At Monday’s commission meeting, the three board members signed a letter to the director of the Washington Department of Fish and Wildlife in Olympia, saying cougar attacks are a major contributor to the possible devastation of elk in this region.

“We share a common concern with our constituents and were shocked at the most recent elk calf mortality study,” the letter states. “Coupled with other data on elk mortality, we have grave concerns about the apparent inadequacy in the protection of the elk and elk calves to date.”

The most recent findings indicate fewer than 10 of the 125 collared elk calves survived six months, which is “beyond alarming,” the commissioners said. “This is further evidence of the failure in the efforts to ensure a future and healthy elk population.”

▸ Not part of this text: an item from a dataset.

Properties predicted by machine learning for materials that may not exist (not simulated directly).

orthorhombic Sn$_{5}$In$_{2}$Ni$_{2}$Nd$_{3}$(010) slab [Cmmm] by ML-r²SCAN → work function 4.06 eV
tetragonal Co$_{8}$V(001) slab [P4$_{3}$2$_{1}$2] by ML-r²SCAN → work function 4.43 eV
Ag3F [Pm-3m], (211) surface by ML-r²SCAN → work function 4.74 eV
Co3NiAl4 [P4/mmm], (112) surface by ML-GGA-PBEsol → work function 4.90 eV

A “simple and prudent” first step would be extending the cougar hunting season, according to the letter.

Other elected officials in southeastern Washington are sounding the same alarm, Commissioner Chris Seubert said. Balance is the key to helping the decimated elk herd, which has been in decline since 2017.

In other county business:

During the first meeting of the new year, Commissioner Chuck Whitman was named chairman of the board in 2022, and Seubert will serve as vice-chairman. Commissioner Brian Shinn handed over the gavel after filling the role in 2021.

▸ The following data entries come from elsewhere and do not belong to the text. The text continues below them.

- Ca3MgAg4 [P4/mmm]: ML-r2SCAN meta-GGA elastic tensor component C$_{12}$ 34 GPa
- O$_{36}$P$_{9}$Ta$_{2}$Ti$_{3}$V [P2$_{1}$, monoclinic]: ML-r2SCAN meta-GGA elastic tensor component C$_{12}$ 31 GPa
- Cs$_{3}$F$_{8}$ [P2$_{1}$/c, monoclinic]: ML-r2SCAN meta-GGA elastic tensor component C$_{12}$ 18 GPa
- AgBiMg [F-43m, cubic]: ML-r2SCAN+rVV10 elastic tensor component C$_{12}$ 53 GPa
- AsCu$_{3}$F$_{12}$ [Im-3m, cubic]: ML-r2SCAN meta-GGA elastic tensor component C$_{12}$ 46 GPa
- YNbO4 [C2/c]: ML-r2SCAN meta-GGA elastic tensor component C$_{12}$ 86 GPa
- Cs$_{5}$S$_{12}$Se$_{8}$Te$_{10}$ [Cc, monoclinic]: ML-r2SCAN meta-GGA elastic tensor component C$_{12}$ 10 GPa
- As$_{2}$P$_{3}$Ru$_{6}$Se [C2/m, monoclinic]: ML-r2SCAN meta-GGA elastic tensor component C$_{12}$ 132 GPa
- Al$_{6}$Ba$_{2}$Sr [Pmmm, orthorhombic]: ML-r2SCAN meta-GGA elastic tensor component C$_{12}$ 18 GPa
- As$_{4}$GeSc$_{3}$ [Cmmm, orthorhombic]: ML-r2SCAN meta-GGA elastic tensor component C$_{12}$ 39 GPa
- La$_{6}$PdSb$_{2}$ [P-3m1, trigonal]: ML-r2SCAN+rVV10 elastic tensor component C$_{12}$ 36 GPa
- YNiAgGa2 [P4/nmm]: ML-r2SCAN meta-GGA elastic tensor component C$_{12}$ 62 GPa
- CuPd$_{3}$Zn [Cmcm, orthorhombic]: ML-r2SCAN meta-GGA elastic tensor component C$_{12}$ 154 GPa
- Co$_{6}$MoW [P-6m2, hexagonal]: ML-r2SCAN meta-GGA elastic tensor component C$_{12}$ 158 GPa
- PtSnTi$_{2}$ [I4/mmm, tetragonal]: ML-r2SCAN meta-GGA elastic tensor component C$_{12}$ 136 GPa
- Zr5In3Se [P63/mcm]: ML-r2SCAN meta-GGA elastic tensor component C$_{12}$ 71 GPa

The board approved lodging tax grant applications for Visit Lewis Clark Valley and the Asotin County Fair Board. The funds generated from lodging taxes are earmarked for tourism, officials said, and Visit Lewis Clark Valley is on track to receive $95,000 for promotional advertising, while the fair board is slated to get $11,200 to update the sound system at the fairgrounds.

Auditor Darla McKay was given permission to fill a vacant position in her office, and handle election services for Garfield County voters who reside in the Clarkston School District. A special election for the school district will be conducted Feb. 8.

During public comments, Howard Miller, of Asotin, shared his concerns about the rock piled at Swallows Park, the recent salary and staff increases in the city of Clarkston, and mask mandates. Dumping rock into the river near the park will create an even bigger mess, he said.

Shinn advised Miller to contact the U.S. Army Corps of Engineers about the rock piles, and to attend a Clarkston City Council meeting to address the city’s rising rates and paychecks. The county has no jurisdiction on those matters, Shinn said.